In the spring of 1938, a month before he executed the present work, Picasso had begun to portray Maar using a tight framework of small repeated lines and striations that have often been likened to the woven straw of baskets or chair caning. This linear or “basketweave” method of construction clearly fascinated Picasso, as he went on to portray Maar with this technique for much of the summer. In contrast to the volumetric, sensuously curving lines which dominated his concurrent depictions of Marie-Thérèse Walter, this rigid, geometric linear vocabulary came to define his depictions of Maar. Of his painted portrait of the previous year (Zervos, vol. 8, no. 331; Musée Picasso, Paris), Brigitte Léal has written, “stripes proliferate until they cover the figure and background entirely, becoming an eloquent statement of the intensely emotional character of her image. What is one to think of the meaning of this network of concentric lines that, not content to bud prettily on her clothes, begins progressively to invade every part of her body…” (Picasso and Portraiture, exh. cat., The Museum of Modern Art, New York, 1996, p. 392).

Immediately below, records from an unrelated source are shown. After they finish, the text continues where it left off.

Ru 1.574 2.988 8.538
O 11.708 6.026 8.513
Bi 0.28 13.583 8.469
O 4.143 5.989 8.704
Bi 9.281 7.341 8.667
O 2.975 8.9 8.734
O 5.295 14.284 8.724
O -1.766 14.283 8.765
Ru 9.418 10.931 8.878
Bi 2.024 7.011 8.968
Ru 2.46 10.743 8.953
Ru 8.479 3.374 9.14
Bi 3.662 0.331 9.3
O 4.203 11.123 9.348
O 0.819 15.426 9.252
Bi 10.915 0.241 9.409
O 7.338 7.899 9.353
O 7.627 15.56 9.378
O 3.463 2.853 9.512
O 10.268 2.933 9.46
O -0.108 7.797 9.465
Bi 6.458 9.818 9.549
Bi -0.795 9.892 9.557
O 1.322 4.568 9.715
O 2.035 12.678 9.712
O -2.91 10.992 9.85
O 9.114 12.888 9.763
O 8.57 5.086 9.899
O 5.737 4.401 10.148
O -0.489 12.4 10.186
O 0.629 2.318 10.327
O -1.372 4.232 10.261
O 6.6 12.578 10.255
O 7.797 2.24 10.505
Bi -1.73 6.649 10.479
O 10.282 7.617 10.507
O 1.312 10.388 10.465
O 8.413 10.559 10.535
Bi -2.624 13.165 10.54
Bi 4.471 13.222 10.474
Bi 5.215 6.56 10.607
O -3.057 15.866 10.82
O 2.889 7.063 10.934
O 4.165 15.597 10.876
Bi 6.911 0.03 11.13
Bi -0.036 0.292 11.078
Ru 0.352 4.01 11.239
Ru 7.44 4.118 11.2
O 4.84 0.829 11.326
O 11.877 0.952 11.28
Ru 1.145 12.221 11.393
O 5.699 9.137 11.466
O -1.378 9.258 11.468
Ru 8.188 12.371 11.485
Bi 4.17 3.118 11.835
Bi 10.424 9.692 11.81
Bi 3.386 9.588 11.948
Bi 11.2 3.151 11.969
O 1.156 14.132 11.956
O 7.052 5.867 12.089
O 8.167 14.195 12.097
O -0.01 5.776 12.159
O 2.936 11.814 12.242
O 1.973 3.867 12.287
O 9.05 3.917 12.347
O 9.957 11.926 12.314
O 4.427 5.463 12.548
O -1.578 13.549 12.585
O 5.32 13.474 12.695
O 6.361 3.497 12.756
O 11.444 5.345 12.774
O -0.744 3.466 12.939
O 0.212 11.445 12.909
O 7.249 11.439 12.947
Bi 2.288 6.196 12.965
Bi 4.953 15.947 13.039
Bi -2.117 16.005 12.974
Bi 9.354 6.184 13.071
O 1.863 8.625 13.315
O 8.166 0.369 13.446
O 8.933 8.645 13.385
O 1.068 0.455 13.528
Ru 0.154 13.343 13.463
Ru 7.198 13.295 13.528
Bi -0.414 9.301 13.629
Bi 6.643 9.301 13.629
O 3.483 1.987 13.73
Ru 6.088 5.307 13.73
O 10.5 2.073 13.811
Ru -0.982 5.259 13.795
O -2.69 9.977 13.943
O 4.354 9.956 13.872
Bi 8.334 2.655 14.219
Bi 3.933 12.418 14.186
Bi 1.289 2.597 14.284
O -1.04 7.157 14.349
O 6.038 7.163 14.311
Bi -3.115 12.406 14.293
O -0.084 15.136 14.319
O 1.842 13.257 14.484
O 6.926 15.105 14.502
O 7.967 5.128 14.563
O 0.751 5.052 14.672
O 8.859 13.138 14.71
O 3.33 6.676 14.944
O 4.236 14.685 14.911
O 10.351 6.788 15.016
O -2.8 14.734 14.971
O -0.818 12.826 15.099
O 5.12 4.407 15.161
O 6.235 12.735 15.169
O 12.13 4.47 15.301
Bi 9.9 9.014 15.309
Bi 2.086 15.451 15.288
Bi 2.863 8.91 15.448
Bi -4.997 15.484 15.422
Ru 5.098 6.231 15.773
O 0.551 9.344 15.789
O 7.588 9.465 15.792
O -0.289 1.613 15.931
Ru -1.973 6.381 15.865
O 6.788 1.49 15.978
Ru -1.179 14.592 16.018
Bi 11.754 2.412 16.128
Ru 5.846 14.484 16.057
Bi 4.587 2.15 16.18
O -3.716 11.539 16.323
O 2.23 2.736 16.437
O 9.122 3.005 16.381
Bi 1.797 5.437 16.717
O 4.874 8.043 16.722
Bi 8.071 12.042 16.651
O 10.868 0.202 16.753
Bi 8.815 5.38 16.783
O -2.139 8.214 16.792
O 3.005 10.985 16.75
Bi 0.903 11.952 16.778
O 3.922 0.124 16.931
O 6.687 6.024 17.002
O 0.545 14.37 16.996
O -0.339 6.202 17.072
O 7.549 14.2 17.109
O 2.082 7.61 17.408
O 4.717 13.516 17.359
O 4.173 5.714 17.495
O 11.251 5.924 17.546
O -2.149 14.034 17.543
Bi -0.033 8.71 17.701
Bi 6.829 8.784 17.709
O -4.291 15.748 17.746
Bi 7.75 2.201 17.849
O -0.72 10.805 17.793
O 3.018 15.669 17.798
O 5.66 3.042 17.88
O 9.083 7.479 17.91
O 5.948 10.703 17.905
Bi 0.889 2.111 17.958
O 12.467 3.176 18.006
Ru 4.808 15.228 18.118
Ru 10.826 7.859 18.304
Bi -2.851 11.591 18.289
Ru 3.869 7.671 18.379
O 0.938 4.319 18.493
O 7.991 4.318 18.533
O 10.312 9.701 18.524
Bi 4.006 11.261 18.59
O 9.144 12.613 18.553
O 1.578 12.575 18.744
Ru -2.402 15.614 18.719
Bi -1.108 5.019 18.789
Bi 5.893 5.023 18.81
O 2.799 1.213 18.992
Bi 1.228 14.609 19.023
O 3.352 9.312 19.136
Bi 8.677 14.544 19.104
O 5.418 7.418 19.323
O -0.78 15.314 19.546
O -2.434 7.499 19.745
O 5.273 15.469 19.714
O -3.365 14.649 19.923

A (311) slab (40 Bi, 96 O and 16 Ru atoms), relaxed in r2SCAN:
152
Lattice="10.9752 0 0 4.0162 17.9255 0 0 0 25.0966" pbc="T T F"
O 5.979 7.693 6.502
O 13.475 16.656 6.502
Bi 3.17 6.868 7.304
Bi 10.666 15.831 7.304
O 2.26 8.863 7.668
O 9.755 17.826 7.668
O 10.936 1.01 7.911
O 8.304 1.112 7.931
Ru 6.133 8.733 7.866
O 7.457 9.972 7.911
O 4.824 10.075 7.931
Ru 13.629 17.696 7.865
O 4.083 4.869 8.059
O 11.579 13.832 8.059
Bi 10.288 6.07 8.249
Bi 6.809 15.033 8.248
O 10.954 4.109 8.39
O 7.475 13.072 8.39
Bi 6.134 4.386 8.533
O 1.65 6.022 8.518
Bi 13.63 13.349 8.533
O 9.146 14.985 8.518
Bi 2.273 3.709 8.629
Bi 9.768 12.672 8.629
O 4.311 7.763 8.862
O 11.807 16.726 8.862
Ru 6.753 0.588 9.044
O 3.165 1.428 9.041
Ru 3.273 9.551 9.044
O 10.661 10.391 9.041
O 8.548 4.896 9.131
O 5.069 13.858 9.131
O 6.998 7.849 9.224
O 14.494 16.812 9.224
O 5.841 2.391 9.292
O 13.336 11.353 9.292
Bi 9.636 2.803 9.474
Bi 6.157 11.766 9.474
Bi 1.366 0.236 10.042
Bi 8.862 9.199 10.042
O 10.115 6.883 10.194
O 6.635 15.845 10.194
O 0.646 2.33 10.385
O 8.142 11.293 10.385
O 5.331 0.191 10.469
Ru 4.266 1.838 10.468
O 6.01 5.115 10.48
O 12.827 9.154 10.469
Ru 11.762 10.801 10.468
O 13.506 14.077 10.479
O 8.04 0.905 10.6
O 4.56 9.868 10.601
O 3.114 3.627 10.691
O 10.61 12.59 10.691
Bi 5.371 7.943 11.087
Bi 12.867 16.906 11.087
Bi 8.338 5.714 11.225
Bi 12.416 7.046 11.183
Bi 4.858 14.677 11.225
Bi 8.936 16.009 11.183
O 9.339 3.678 11.553
O 5.86 12.641 11.553
O 2.727 1.256 11.709
O 10.223 10.219 11.709
O 11.933 4.773 11.895
O 3.536 6.963 11.913
O 7.848 8.301 11.874
O 8.454 13.736 11.895
O 11.032 15.926 11.913
O 4.368 17.264 11.874
Ru 1.653 2.961 12.003
Ru 9.149 11.924 12.003
O 5.329 2.457 12.085
O 12.825 11.42 12.085
Bi 4.798 4.619 12.326
Bi 12.294 13.582 12.326
Bi 7.523 2.282 12.77
Bi 4.044 11.245 12.771
O 6.993 4.444 13.012
O 3.513 13.407 13.012
Ru 10.669 3.94 13.093
Ru 7.189 12.903 13.093
O 11.364 2.128 13.201
O 11.97 7.563 13.223
O 5.306 8.901 13.183
O 7.884 11.091 13.201
O 8.49 16.526 13.223
O 12.802 17.864 13.183
O 9.594 5.645 13.387
O 6.115 14.608 13.387
O 2.983 3.223 13.544
O 10.478 12.186 13.544
Bi 3.984 1.187 13.872
Bi 7.402 8.817 13.914
Bi 11.48 10.15 13.872
Bi 14.897 17.78 13.914
Bi 3.471 7.921 14.009
Bi 10.967 16.883 14.009
O 9.208 3.274 14.405
O 5.728 12.237 14.405
O 4.282 5.996 14.496
O 11.778 14.959 14.496
O 6.312 1.787 14.617
Ru 8.056 5.063 14.628
O 6.991 6.71 14.627
O 2.832 10.749 14.617
Ru 4.576 14.026 14.628
O 3.511 15.673 14.627
O 11.675 4.571 14.711
O 8.196 13.534 14.711
O 2.207 0.018 14.903
O 9.703 8.981 14.903
Bi 10.955 6.665 15.054
Bi 7.476 15.628 15.054
Bi 2.686 4.098 15.623
Bi 10.181 13.061 15.623
O 6.481 4.511 15.804
O 13.977 13.474 15.804
O 1.844 8.015 15.873
O 9.34 16.978 15.873
O 3.774 2.006 15.966
O 11.269 10.969 15.966
O 9.156 5.473 16.055
Ru 5.569 6.313 16.052
O 5.677 14.436 16.055
Ru 13.065 15.276 16.052
O 4.531 8.101 16.234
O 12.027 17.064 16.234
Bi 10.049 3.192 16.468
Bi 6.57 12.154 16.468
O 10.672 0.879 16.579
Bi 6.188 2.515 16.563
O 7.192 9.842 16.579
Bi 2.708 11.478 16.563
O 1.368 2.792 16.706
O 8.863 11.755 16.706
Bi 2.034 0.831 16.848
Bi 9.529 9.794 16.848
O 8.239 2.033 17.038
O 4.759 10.995 17.038
O 4.018 5.789 17.166
O 1.385 5.892 17.185
Ru 2.709 7.131 17.231
O 11.514 14.752 17.166
O 8.881 14.855 17.185
Ru 10.205 16.094 17.231
O 6.583 7.001 17.428
O 14.078 15.964 17.428
Bi 9.152 0.033 17.793
Bi 5.672 8.996 17.792
O 2.863 8.171 18.595
O 10.359 17.134 18.595

A (311) slab (40 Bi, 96 O and 16 Ru atoms), relaxed in r2SCAN:
152
Lattice="10.9752 0 0 4.0162 17.9255 0 0 0 25.0966" pbc="T T F"
O 10.365 0.819 6.062
O 6.885 9.781 6.063
O 5.619 7.313 6.993
O 13.115 16.276 6.993
Ru 9.478 0.055 7.293
Ru 5.998 9.017 7.293
Bi 3.179 6.846 7.386
Bi 10.675 15.809 7.386
O 2.103 8.882 7.673
O 9.598 17.845 7.673
O 8.058 1.16 7.793
O 4.578 10.122 7.793
O 4.037 4.886 8.083
O 11.533 13.849 8.083
Bi 10.292 5.911 8.26
Bi 6.812 14.874 8.26
O 10.892 3.914 8.392
O 7.413 12.877 8.393
Bi 6.111 4.458 8.503
O 1.562 5.886 8.501
Bi 13.607 13.421 8.503
O 9.058 14.849 8.501
Bi 2.23 3.67 8.57
Bi 9.726 12.633 8.57
O 10.308 0.199 8.939
O 6.829 9.161 8.939
Ru 6.578 0.619 9.016
Ru 3.099 9.582 9.016
O 3.082 1.418 9.074
O 10.577 10.38 9.074
O 5.728 2.48 9.237
O 8.521 4.788 9.194
O 3.841 7.713 9.191
O 13.224 11.442 9.237
O 5.042 13.75 9.194
O 11.337 16.676 9.191
Bi 9.553 2.676 9.585
Bi 6.073 11.638 9.585
Bi 1.402 0.181 10.233
O 10.193 6.732 10.218
Bi 8.898 9.143 10.233
O 6.713 15.695 10.218
O 5.227 0.225 10.433
O 0.601 2.232 10.438
O 6.016 5.277 10.431
O 12.722 9.187 10.433
O 8.097 11.195 10.438
O 13.512 14.24 10.431
Ru 4.21 1.895 10.459
Ru 11.705 10.858 10.459
O 3.037 3.651 10.638
O 10.533 12.614 10.638
O 7.818 1.012 10.653
O 4.339 9.975 10.653
Bi 5.26 8.044 10.954
Bi 12.756 17.007 10.954
Bi 12.489 7.025 11.112
Bi 9.009 15.988 11.112
Bi 8.362 5.659 11.259
Bi 4.883 14.622 11.259
O 9.32 3.587 11.611
O 5.841 12.549 11.612
O 2.71 1.277 11.739
O 10.205 10.24 11.739
O 11.876 4.775 11.851
O 8.396 13.738 11.851
Ru 1.634 2.989 11.985
O 3.635 6.989 11.985
O 7.886 8.259 11.985
Ru 9.13 11.951 11.985
O 11.13 15.952 11.985
O 4.406 17.222 11.985
O 5.311 2.468 12.079
O 12.806 11.431 12.079
Bi 4.843 4.695 12.334
Bi 12.338 13.658 12.334
Bi 7.479 2.206 12.763
Bi 4 11.169 12.763
O 7.011 4.433 13.018
O 3.532 13.396 13.018
Ru 10.688 3.913 13.111
O 11.932 7.605 13.112
O 5.208 8.875 13.112
Ru 7.208 12.875 13.111
O 8.452 16.568 13.111
O 12.703 17.838 13.111
O 11.421 2.126 13.245
O 7.942 11.089 13.245
O 9.612 5.624 13.357
O 6.133 14.587 13.357
O 3.002 3.315 13.485
O 10.497 12.277 13.485
Bi 3.96 1.242 13.837
Bi 11.455 10.205 13.837
Bi 7.329 8.839 13.985
Bi 14.825 17.802 13.984
Bi 3.582 7.82 14.143
Bi 11.078 16.783 14.142
O 4.503 5.889 14.443
O 11.999 14.852 14.443
O 9.284 3.25 14.459
O 5.805 12.213 14.459
Ru 8.112 5.006 14.637
Ru 4.633 13.969 14.637
O 6.306 1.624 14.665
O 11.721 4.669 14.659
O 7.095 6.677 14.663
O 2.826 10.587 14.665
O 8.241 13.632 14.659
O 3.616 15.64 14.663
O 2.129 0.169 14.879
Bi 10.92 6.721 14.863
O 9.625 9.132 14.879
Bi 7.44 15.683 14.863
Bi 2.769 4.226 15.511
Bi 10.265 13.188 15.511
O 3.801 2.114 15.902
O 6.594 4.422 15.859
O 5.001 8.151 15.906
O 11.296 11.077 15.902
O 3.114 13.384 15.859
O 12.497 17.113 15.906
O 9.24 5.484 16.022
O 5.761 14.447 16.022
Ru 5.743 6.282 16.081
Ru 13.239 15.245 16.081
O 2.014 6.703 16.157
O 9.509 15.666 16.157
Bi 10.091 3.231 16.526
Bi 6.612 12.194 16.527
O 10.76 1.015 16.596
Bi 6.211 2.443 16.593
O 7.28 9.978 16.596
Bi 2.731 11.406 16.593
O 1.43 2.987 16.704
O 8.925 11.95 16.704
Bi 2.03 0.99 16.836
Bi 9.526 9.953 16.836
O 8.285 2.016 17.013
O 4.805 10.978 17.013
O 4.264 5.742 17.304
O 11.76 14.705 17.304
O 6.74 6.981 17.424
O 14.235 15.944 17.424
Bi 9.143 0.055 17.71
Bi 5.663 9.018 17.71
Ru 2.844 6.846 17.804
Ru 10.34 15.809 17.803
O 3.223 8.551 18.103
O 10.719 17.514 18.103
O 1.957 6.083 19.034
O 9.453 15.046 19.034

A (11-1) slab (30 Bi, 72 O and 12 Ru atoms), relaxed in r2SCAN:
114
Lattice="8.7972 0 0 3.9447 13.5517 0 0 0 26.9876" pbc="T T F"
Bi 5.128 0.737 7.388
O 3.547 2.901 7.419
Bi 7.1 7.512 7.388
O 5.519 9.676 7.419
O 3.628 5.646 7.566
O 5.6 12.422 7.566
O 8.928 6.522 7.729
O 10.9 13.298 7.729
Ru 4.732 4.268 7.842
Ru 6.704 11.044 7.842
O 6.23 2.71 8.039
O 6.309 5.495 8.011
O 8.202 9.486 8.039
O 8.282 12.271 8.011
Bi 8.27 4.031 8.164
Bi 10.242 10.807 8.164
O 9.343 2.054 8.451
O 11.315 8.83 8.451
Bi 8.717 0.001 8.942
Bi 10.689 6.776 8.942
O 4.646 1.107 9.482
Bi 2.399 2.59 9.517
O 6.619 7.883 9.482
Bi 4.371 9.366 9.517
O 4.62 3.951 9.71
O 9.883 4.505 9.668
O 6.592 10.727 9.71
O 11.856 11.281 9.669
Ru 5.977 2.496 10.05
Ru 7.949 9.272 10.05
O 7.353 3.888 10.184
O 9.325 10.664 10.184
O 7.304 1.073 10.366
O 9.276 7.849 10.366
O 2.018 0.576 10.517
O 3.991 7.351 10.517
Bi 5.78 6.026 10.588
Bi 7.753 12.802 10.588
Bi 9.036 4.318 11.817
Bi 11.009 11.094 11.817
O 5.515 2.476 12.012
O 2.141 3.117 11.987
O 7.463 6.452 12.011
O 7.488 9.252 12.012
O 4.113 9.893 11.987
O 9.435 13.228 12.011
Ru 6.855 1.046 12.294
Ru 8.827 7.822 12.294
O 8.266 2.34 12.677
O 4.778 5.687 12.711
O 10.159 6.351 12.711
O 10.238 9.115 12.677
O 6.75 12.463 12.711
O 12.131 13.127 12.711
Bi 1.481 0.96 12.756
Bi 3.454 7.736 12.756
Bi 3.974 3.583 13.494
Bi 5.946 10.359 13.494
Bi 6.467 6.206 14.232
Bi 8.439 12.982 14.232
O 6.586 0.815 14.276
O 3.17 1.479 14.277
O 8.479 4.827 14.31
O 8.559 7.591 14.276
O 5.143 8.255 14.277
O 10.452 11.603 14.31
Ru 9.89 6.12 14.693
Ru 11.863 12.896 14.693
O 0.486 0.714 14.977
O 5.807 4.049 15.001
O 2.433 4.69 14.976
O 2.458 7.49 14.977
O 7.78 10.825 15
O 4.405 11.466 14.976
Bi 7.709 2.848 15.171
Bi 9.681 9.624 15.171
Bi 2.168 1.14 16.4
Bi 4.14 7.916 16.4
O 5.93 6.591 16.471
O 7.902 13.367 16.471
O 9.441 6.093 16.622
O 11.414 12.869 16.622
O 9.393 3.278 16.804
O 11.365 10.054 16.804
Ru 1.971 4.67 16.938
Ru 3.944 11.446 16.938
O 6.862 2.661 17.319
O 3.328 3.215 17.278
O 8.834 9.437 17.319
O 5.301 9.991 17.278
Bi 5.549 4.576 17.47
O 3.302 6.059 17.506
Bi 7.522 11.352 17.47
O 5.274 12.835 17.506
Bi 6.056 0.39 18.046
Bi 8.029 7.166 18.046
O 7.403 5.112 18.537
O 9.375 11.888 18.537
Bi 8.476 3.135 18.823
Bi 10.448 9.911 18.823
O 1.718 4.456 18.949
O 3.691 11.232 18.949
O 1.639 1.671 18.977
O 3.611 8.447 18.977
Ru 3.216 2.898 19.145
Ru 5.189 9.674 19.145
O 7.817 0.644 19.259
O 9.79 7.42 19.259
O 4.32 1.52 19.422
O 6.293 8.296 19.422
O 4.401 4.266 19.569
Bi 2.82 6.43 19.6
O 6.374 11.041 19.569
Bi 4.793 13.205 19.6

A year later, as the present work shows, these lines had taken over to become the entire structure of her body. Appearing as if caught in a spider’s web, Maar’s form is depicted solely with these clear, assured marks. One breast is portrayed with concentric circles while the other takes the form of an arrow piercing it, a reflection perhaps of the way in which her heart had been ensnared by the artist. On the same day that he created the present work, Picasso painted a closely related oil, which shows Maar in the same pose, the intricate linear pattern replaced with bold three-dimensional forms (Fondation Beyeler, Riehen). Though the chair rises up threateningly around her, Maar still presides over the scene, her legs casually crossed, arms nonchalantly resting, and most importantly, her powerful gaze set resolutely out of the picture plane, her head topped by one of her signature hats, which appear like, “the great wings of a voracious insect” (ibid., p. 389).